Adjoint Method – SGI 2022

By Abraham Kassahun, Dimitry Kachkovski, Hongcheng Song, Shaimaa Monem

Introduction

It has been two weeks of the projects phase in SGI and our team has been working under the guidance of David Levin and Rohan Sawhney on a very interesting approach to solving differential equations using Mixed Finite Element Method.

In the beginning we were looking at how general Finite Element Methods (FEM) are used to solve the 2D Screened Poisson Equation (and later on a 3D one). First and foremost, we need to understand what FEM is. It is a discretization method that allows us to accurately solve differential equations. It allows us to break up a large system into simpler finite parts (in our case – triangles), and to make certain assumptions over these finite elements that help find a feasible solution.

○ ○ ○ ○ ○ ○ ○

Assignment A: Using the post on the adjoint method, explain in one to three sentences why the Finite Element Method makes it possible to find a feasible solution for a large system.
Assignment B: According to the post on the adjoint method, under whose guidance has the team been working?

Data segment:
○ ○ ○ ○ ○ ○ ○

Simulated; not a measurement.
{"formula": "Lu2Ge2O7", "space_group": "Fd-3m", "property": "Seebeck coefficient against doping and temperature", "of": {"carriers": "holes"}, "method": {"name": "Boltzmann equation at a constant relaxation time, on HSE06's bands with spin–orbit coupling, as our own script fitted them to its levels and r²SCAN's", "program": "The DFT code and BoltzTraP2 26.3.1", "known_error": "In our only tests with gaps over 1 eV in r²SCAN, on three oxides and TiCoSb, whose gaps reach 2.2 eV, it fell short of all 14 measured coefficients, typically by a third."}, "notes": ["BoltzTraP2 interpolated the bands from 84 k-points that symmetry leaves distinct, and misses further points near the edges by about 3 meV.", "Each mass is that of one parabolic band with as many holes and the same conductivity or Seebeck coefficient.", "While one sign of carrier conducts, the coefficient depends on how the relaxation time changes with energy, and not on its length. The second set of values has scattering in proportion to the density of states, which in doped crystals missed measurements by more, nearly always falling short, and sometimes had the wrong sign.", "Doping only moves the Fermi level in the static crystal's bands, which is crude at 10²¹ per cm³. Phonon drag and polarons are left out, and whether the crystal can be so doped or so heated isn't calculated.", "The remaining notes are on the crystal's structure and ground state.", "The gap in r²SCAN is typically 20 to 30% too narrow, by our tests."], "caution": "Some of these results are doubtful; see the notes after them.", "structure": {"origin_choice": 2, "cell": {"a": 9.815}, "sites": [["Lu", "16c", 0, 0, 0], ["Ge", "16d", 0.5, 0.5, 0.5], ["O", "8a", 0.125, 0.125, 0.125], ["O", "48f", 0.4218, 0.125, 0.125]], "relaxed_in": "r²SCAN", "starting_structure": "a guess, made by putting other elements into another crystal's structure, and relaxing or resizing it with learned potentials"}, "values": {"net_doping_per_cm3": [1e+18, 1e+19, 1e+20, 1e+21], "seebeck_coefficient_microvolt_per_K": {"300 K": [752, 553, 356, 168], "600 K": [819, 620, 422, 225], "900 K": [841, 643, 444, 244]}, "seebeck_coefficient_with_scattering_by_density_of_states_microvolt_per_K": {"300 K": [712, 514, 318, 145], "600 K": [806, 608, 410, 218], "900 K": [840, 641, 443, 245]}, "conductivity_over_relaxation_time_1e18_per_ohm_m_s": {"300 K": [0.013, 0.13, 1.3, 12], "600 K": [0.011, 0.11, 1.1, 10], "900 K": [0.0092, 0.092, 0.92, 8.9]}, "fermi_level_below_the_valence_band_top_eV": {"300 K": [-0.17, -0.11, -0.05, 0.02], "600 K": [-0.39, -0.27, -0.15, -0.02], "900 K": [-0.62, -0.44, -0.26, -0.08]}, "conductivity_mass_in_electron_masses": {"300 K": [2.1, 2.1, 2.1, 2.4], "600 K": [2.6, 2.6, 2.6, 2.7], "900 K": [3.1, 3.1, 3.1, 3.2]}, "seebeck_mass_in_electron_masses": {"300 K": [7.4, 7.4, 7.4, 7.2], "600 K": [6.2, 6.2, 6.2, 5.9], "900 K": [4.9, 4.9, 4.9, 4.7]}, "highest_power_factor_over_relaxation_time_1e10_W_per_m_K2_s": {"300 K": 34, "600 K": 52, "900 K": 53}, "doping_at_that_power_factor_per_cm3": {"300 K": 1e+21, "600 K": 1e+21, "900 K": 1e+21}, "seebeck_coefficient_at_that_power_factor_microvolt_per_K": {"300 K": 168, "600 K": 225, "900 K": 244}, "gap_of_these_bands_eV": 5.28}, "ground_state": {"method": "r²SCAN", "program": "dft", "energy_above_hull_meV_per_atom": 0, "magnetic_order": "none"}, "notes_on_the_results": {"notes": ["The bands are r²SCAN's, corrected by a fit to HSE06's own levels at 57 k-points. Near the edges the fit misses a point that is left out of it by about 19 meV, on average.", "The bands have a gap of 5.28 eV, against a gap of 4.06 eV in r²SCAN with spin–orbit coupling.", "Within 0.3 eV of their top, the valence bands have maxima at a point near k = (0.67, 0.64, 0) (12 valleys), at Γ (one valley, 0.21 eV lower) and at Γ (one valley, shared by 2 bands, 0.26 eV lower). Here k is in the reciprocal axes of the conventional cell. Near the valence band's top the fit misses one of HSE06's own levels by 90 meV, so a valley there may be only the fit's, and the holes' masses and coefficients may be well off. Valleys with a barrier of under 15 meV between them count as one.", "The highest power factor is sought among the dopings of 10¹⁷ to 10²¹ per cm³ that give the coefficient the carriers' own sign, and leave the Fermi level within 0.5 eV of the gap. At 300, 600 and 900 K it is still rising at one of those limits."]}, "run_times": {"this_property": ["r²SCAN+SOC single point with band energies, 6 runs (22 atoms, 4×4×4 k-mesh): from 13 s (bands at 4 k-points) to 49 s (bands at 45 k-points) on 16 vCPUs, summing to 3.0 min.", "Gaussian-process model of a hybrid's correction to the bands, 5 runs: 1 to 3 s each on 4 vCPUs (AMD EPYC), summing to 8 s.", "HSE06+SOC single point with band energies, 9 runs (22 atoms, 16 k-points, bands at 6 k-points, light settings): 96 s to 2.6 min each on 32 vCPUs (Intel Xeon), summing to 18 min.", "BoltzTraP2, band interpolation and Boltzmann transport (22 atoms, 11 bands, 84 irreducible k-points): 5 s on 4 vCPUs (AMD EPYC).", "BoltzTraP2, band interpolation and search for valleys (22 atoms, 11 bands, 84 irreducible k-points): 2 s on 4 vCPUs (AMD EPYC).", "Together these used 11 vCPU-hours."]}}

○ ○ ○ ○ ○ ○ ○

Response box A: The method breaks the large system up into simpler finite parts, which in the team's case are triangles. It also allows certain assumptions to be made over these finite elements, and these help find a feasible solution.

Response box B: David Levin and Rohan Sawhney